R.I.P. Robert F. Chew: Just wanted to take a moment to acknowledge the passing of Mr. Chew, best known for playing Proposition Joe on The Wire. But in the wake of his passing, his work off-camera training young actors in Baltimore is also coming to light:

Born in Baltimore, Mr. Chew graduated from Patterson High School and attended Morgan State University where he sang in the school’s world-renown choir. He was working full time in Baltimore area theater since the early 1980s. He continued to teach in the Arena Players Youth Theatre after “The Wire” ended production here in 2007.

“He was a triple threat,” said Catherine Orange, director of Baltimore’s Arena Players youth theater. “He could act, he could dance and he could sing. He was an extraordinary teacher and director for us. He believed in our kids and was a task master.”

In 2006, Mr.
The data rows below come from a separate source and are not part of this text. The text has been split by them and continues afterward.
Tetragonal ZnAt2 from first principles

The starting structure is a guess, made by putting other elements into another crystal's structure, with its cell estimated from like compounds, by learned potentials and a fit to DFT's volumes.

How was it computed?
We optimised the atoms and lattice with plane-wave HSE06 in our DFT code, keeping the symmetry. We then ran mTASK (VASP) on the result. For comparison we relaxed it with r2SCAN (our DFT code) and the machine-learned potential PET-MAD-S 1.6.

Computing times, on virtual CPUs of a shared Intel Xeon server
Method | k-points | One run
HSE06 (our DFT code) | 4×4×4 | 1.9 min on 6 CPUs
r2SCAN (our DFT code) | 6×6×6 | 4.1 min on 1 CPU
mTASK (VASP) | 6×6×6 | not given
r2SCAN+rVV10 (VASP) | 6×6×6 | not given
HISS (our DFT code) | 3×3×3 | 2 min on 2 CPUs
PET-MAD-S 1.6 | n/a | under 1 s on 1 CPU
One run is the wall time to compute the 6-atom cell from scratch, at fixed geometry with those k-points, plus any analysis of its bands, orbitals and charges, which differs between methods. Semilocal runs correct the energies, forces and stresses of HSE06 (our DFT code) and HISS (our DFT code) for a coarse k-mesh, and a single run's time leaves them out.

Spin-orbit coupling splits the 6p bands of At by 2 eV or more, so the gaps, masses and densities of states of a method without it are rough. mTASK is a more strongly nonlocal form of the meta-GGA TASK, made for the gaps of low-dimensional materials.

Where are the atoms?
The crystal is tetragonal (I-42d). Its primitive cell in POSCAR format:
ZnAt2
1.0
-3.3552 3.3552 5.8477
3.3552 -3.3552 5.8477
3.3552 3.3552 -5.8477
Zn At
2 4
Direct
0.75 0.25 0.5
0 0 0
0.6389 0.625 0.5139
0.375 0.8889 0.0139
0.1111 0.125 0.4861
0.875 0.3611 0.9861

Zn has 4 At at 2.73 Å.

What does the calculation predict?
Property | HSE06 | r2SCAN | PET-MAD-S 1.6 | mTASK
Band gap (eV) | 2.85 | 2.36 | n/a | 3.67
Formation energy (eV/atom) | −0.924 | −0.791 | −0.710 | n/a
Volume per atom (Å³) | 43.89 | 41.85 | 39.57 | n/a
Bulk modulus (GPa) | 6 | 9 | 13 | n/a
Harmonic-mean electron mass (m_e) | 0.234 | 0.222 | n/a | 0.476
Harmonic-mean hole mass (m_e) | 0.58 | 0.52 | n/a | 0.75

In HSE06 the gap is direct.

What is known of its stability?
At 0 K, PBEsol in our DFT code finds no imaginary vibration at the zone centre.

Magnetic moments of Na3LiMnO3 (Cc)

The starting structure is that of Na4CoO3 (Cc), with Co replaced by Mn, and the Na on one of its sites replaced by Li.

VASP relaxed the atoms and the lattice in PBE+U, with PBE PAW potentials (Li_sv, O, Na_pv, Mn_pv), a 520 eV cutoff, Gaussian smearing of 0.05 eV, U = 3.9 eV on Mn d and 5×5×3 k-points along the computed cell's own vectors. r2SCAN was run once at that geometry, with no U, from the same starting spins. The spins are collinear and spin–orbit coupling is left out, so no moment has an orbital part. An atom's moment is the part within a sphere round it, so the atoms' moments needn't add up to the cell's. In a test, such moments on V to Ni lay typically 0.2 to 0.4 μB from measured ordered moments. In a test, a search of spin orders like the one below ended with antiparallel spins for three in four known antiferromagnets, and with parallel ones for seven in eight ferromagnets.

Computing times, on virtual CPUs of a shared Intel Xeon server
Method | k-points | Work | Runs | Total CPU time
PBE+U (VASP) | 5×5×3 | 1 cell of 16 atoms, relaxed | 6 | 64 min
r2SCAN (VASP) | 5×5×3 | 1 cell of 16 atoms, fixed geometry | 1 | 35 min
A total includes any relaxation, mostly from another method's geometry, and further runs for band edges, spin states, other properties or references, whose cells and meshes can differ.

The PBE+U formation energy is against the pure elements, each relaxed by the same method but with no U on Mn. It includes the fitted corrections of Wang et al. (2021) that the Materials Project uses: −0.687 eV for each O and −1.668 eV for each Mn. In a test on known compounds, such values lay typically 0.05 eV per atom from measured enthalpies, and over 0.18 in one case of ten. It doesn't show whether the crystal is stable against other compounds.

Property | Method and value
Net spin moment of the 16-atom cell | PBE+U gives 0.00 μB, r2SCAN gives 0.00 μB
Formation energy | PBE+U gives −1.654 eV/atom
Volume | PBE+U gives 15.20 Å³ per atom

In PBE+U the state given has antiparallel spins that cancel, and a gap at the computed k-points. Its spins started with sizes of 5 μB on Mn. The crystal was first relaxed from a start with parallel spins, and one other pattern of signs was then tried at that geometry. That lay 13 meV per atom of Mn below the first state, so it was relaxed in its turn and is the one given. The first had parallel spins, with a net moment of 10.00 μB for this cell. An order that wasn't tried may lie lower. The relaxation kept the symmetry of the atoms and their starting spins. Any distortions of under 0.02 Å were then averaged out.

The crystal is monoclinic (Cc). Its 16-atom cell in fractional coordinates:
a, b, c = 6.172, 6.172, 8.328 Å; α, β, γ = 109.18°, 109.18°, 55.68°
Li 0.3765 0.9752 0.7373
Li 0.9752 0.3765 0.2373
O 0.6359 0.728 0.597
O 0.259 0.3548 0.7354
O 0.0601 0.0192 0.7852
O 0.0192 0.0601 0.2852
O 0.3548 0.259 0.2354
O 0.728 0.6359 0.097
Na 0.2704 0.9017 0.0645
Na 0.3592 0.6387 0.3624
Na 0.4021 0.1083 0.4713
Na 0.9017 0.2704 0.5645
Na 0.1083 0.4021 0.9713
Na 0.6387 0.3592 0.8624
Mn 0.7306 0.9755 0.192
Mn 0.9755 0.7306 0.692

Spin moments in μB, in the same order of atoms:
PBE+U: 0.00 0.00 −0.02 −0.05 −0.02 0.02 0.05 0.02 0.00 0.00 0.00 0.00 0.00 0.00 4.45 −4.45
r2SCAN: 0.00 0.00 −0.06 −0.09 −0.05 0.05 0.09 0.06 0.00 0.00 0.00 0.00 0.00 0.00 4.29 −4.29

Monoclinic Cs2ThBr2I4 from first principles

The starting structure is a calculated one from the Alexandria database (agm004565459).

The geometry is from r2SCAN (our DFT code, 500 eV cutoff) under symmetry constraints. Single-point runs followed with the hybrid HSE06 (our DFT code). Values from PBEsol (our DFT code) follow a separate relaxation.

Computing times, on virtual CPUs of a shared AMD EPYC server
Method | k-points | One run
r2SCAN (our DFT code) | 4×4×4 | 84 s on 1 CPU
PBEsol (our DFT code) | 4×4×4 | 54 s on 1 CPU
r2SCAN+D3(BJ)-ATM+SOC (our DFT code) | 4×4×4 | 50 s on 4 CPUs
TASK (VASP) | 4×4×4 | not given
HSE06 (our DFT code) | 2×2×2 | 49 s on 1 CPU
DD-r2SCANH+SOC (our DFT code) | 2×2×2 | 2.3 min on 4 CPUs
One run is the wall time to compute the 9-atom cell from scratch, at fixed geometry with those k-points, plus any analysis of its bands, orbitals and charges, which differs between methods. One run of DD-r2SCANH+SOC (our DFT code) leaves out the run for its permittivity.

Spin-orbit coupling is left out of the properties listed below, though the crystal holds I and Th. The formation energy's elemental references include the Br2 molecule and the I2 molecule.

The crystal is monoclinic (C2/m). Its primitive cell in POSCAR format:
Cs2ThBr2I4
1.0
7.0505 -4.2973 0.0635
7.0505 4.2973 0.0635
-0.7946 0 6.8978
Br I Cs Th
2 4 2 1
Direct
0.156 0.156 0.2869
0.844 0.844 0.7131
0.8422 0.3557 0.7818
0.1578 0.6443 0.2182
0.6443 0.1578 0.2182
0.3557 0.8422 0.7818
0.3393 0.3393 0.721
0.6607 0.6607 0.279
0 0 0

Th has 2 Br at 2.81 and 4 I at 3.09 Å.

Property | Method and value
Band gap (eV) | r2SCAN gives 3.69, HSE06 gives 4.17, PBEsol gives 3.21
Formation energy (eV/atom) | r2SCAN gives −1.951, PBEsol gives −1.736
Volume per atom (Å³) | r2SCAN gives 46.49, PBEsol gives 43.60
Harmonic-mean electron mass (m_e) | PBEsol gives 1.372
Long-wavelength refractive index | r2SCAN gives 1.82, PBEsol gives 1.93
Highest TO phonon at Γ (cm⁻¹) | r2SCAN gives 188, PBEsol gives 191

In r2SCAN the valence edge is mainly I p. The hybrid DD-r2SCANH+SOC in our DFT code disagrees on the band gap, giving 5.33 eV.

At 0 K, r2SCAN finds a vibration that is very soft or unstable.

Computed properties of Ba3SrAl2Nb2O12 (I4mm)

Ba3SrAl2Nb2O12 was built from Sr2ScNbO6 (P4/mmm; itself made from SrTiO3 by substitution) by replacing Sc by Al, then replacing 75% of the Sr by Ba in an ordered pattern.

Structure relaxed by r2SCAN in our DFT code. Also run on that structure: the hybrid HSE06@PBE (GPAW). Relaxed separately: PBEsol (our DFT code).

Computing times, on virtual CPUs of a shared Intel Xeon (Granite Rapids) server
Method | k-points | One run
r2SCAN (our DFT code) | 4×4×4 | 55 s on 1 CPU
r2SCAN (VASP) | 4×4×4 | not given
PBEsol (our DFT code) | 4×4×4 | 40 s on 1 CPU
rSCAN (VASP) | 4×4×4 | not given
HSE06@PBE (GPAW) | 2×2×2 | not given
One run is the wall time to compute the 20-atom cell from scratch, at fixed geometry with those k-points, plus any analysis of its bands, orbitals and charges, which differs between methods.

The crystal is tetragonal, I4mm (No. 107), with a = 5.647 Å, c = 15.890 Å. Its sites are O 8c (0.253, 0.253, 0.0023), 4b (0, 1/2, 0.3735), 8c (0.251, 0.251, 0.2487), 4b (0, 1/2, 0.1260); Al 4b (0, 1/2, 0.0017); Ba 2a (0, 0, 0.3866), 2a (0, 0, 0.8873), 2a (0, 0, 0.1141); Sr 2a (0, 0, 0.6075); Nb 4b (0, 1/2, 0.2489). Sr has 4 O at 2.59 Å; Nb has 6 O at 1.95 to 2.00 Å; Al has 6 O at 1.97 to 2.04 Å.

Band gap (eV): r2SCAN gives 0.75, HSE06@PBE gives 2.43, PBEsol gives 0.43
Formation energy (eV/atom): r2SCAN gives −3.185, PBEsol gives −3.012
Volume per atom (Å³): r2SCAN gives 12.67, PBEsol gives 12.50
Bulk modulus (GPa): PBEsol gives 170
Shear modulus (GPa): PBEsol gives 109
Debye temperature from elasticity (K): PBEsol gives 597

In r2SCAN the gap is direct in this ordered cell; the valence edge is mainly O p; the conduction edge is mainly Nb d.

At 0 K, PBEsol finds no imaginary vibration at the zone centre, though the machine-learned potential SevenNet-l3i5 finds it unstable, with imaginary vibration at the zone centre (down to 47i cm⁻¹).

Monoclinic Sc2Y2O3S3 from first principles

This crystal was derived from La2Y2O3S3 (Pm; itself made from La2O3 by substitution) by replacing La by Sc.

VASP relaxed the cell in PBE, with PBE PAW potentials (O, S, Sc_sv, Y_sv), a 520 eV cutoff, Gaussian smearing of 0.02 eV. That geometry also served for the hybrid HSE06 (Quantum ESPRESSO). A copy was also relaxed with the machine-learned potential SevenNet-l3i5.

Computing times, on virtual CPUs of a shared server
Method | k-points | One run
PBE (VASP) | 4×6×3 | not given
HSE06 (Quantum ESPRESSO) | 2×4×2 | 9.5 min on 16 CPUs
SevenNet-l3i5 | n/a | under 1 s on 1 CPU
One run is the wall time to compute the 10-atom cell from scratch, at fixed geometry with those k-points, plus any analysis of its bands, orbitals and charges, which differs between methods.

The formation energy's elemental references include the S8 molecule.

The crystal is monoclinic (Pm). Its primitive cell in extended XYZ format, in Å:
10
Lattice="-0.7458 0 -6.4117 0 -3.7504 0 -7.294 0 0.0756" pbc="T T T"
O -6.103 -1.875 -3.695
O -5.11 0 -2.142
O -3.147 0 -4.108
S -7.779 0 -6.126
S -1.382 -1.875 -2.35
S -3.702 -1.875 -0.107
Y -5.418 0 -4.498
Y -2.08 -1.875 -4.937
Sc -6.054 -1.875 -1.699
Sc -3.071 0 -1.982

Property | Method and value
Band gap (eV) | PBE gives 2.12, HSE06 gives 3.17
Formation energy (eV/atom) | PBE gives −2.744, SevenNet-l3i5 gives −2.742
Volume per atom (Å³) | PBE gives 17.56, SevenNet-l3i5 gives 17.55
Bulk modulus (GPa) | SevenNet-l3i5 gives 76
Harmonic-mean electron mass (m_e) | PBE gives 1.221
Harmonic-mean hole mass (m_e) | PBE gives 1.74

In PBE the gap is indirect; the valence edge is mainly S p.

At 0 K, SevenNet-l3i5 finds no imaginary vibration in a supercell of 40 atoms.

Chew helped 22 of his students land parts in Simon’s landmark series.

“Whenever I had to dig deep and find kids who not only had the talent but the reality and the belief, kids who didn’t look like the ones in a Jell-O commercial, I called Robert,” Moran said Friday.

Also recommended is Kevin Van Valkenburg’s tribute to Chew:

He was a teacher who worked really hard to give kids growing up in the inner city exposure to the arts, which no an easy task, especially when you consider that art is always first on the chopping block when people criticize the school system and insist we need to trim the budget to get rid of “waste.”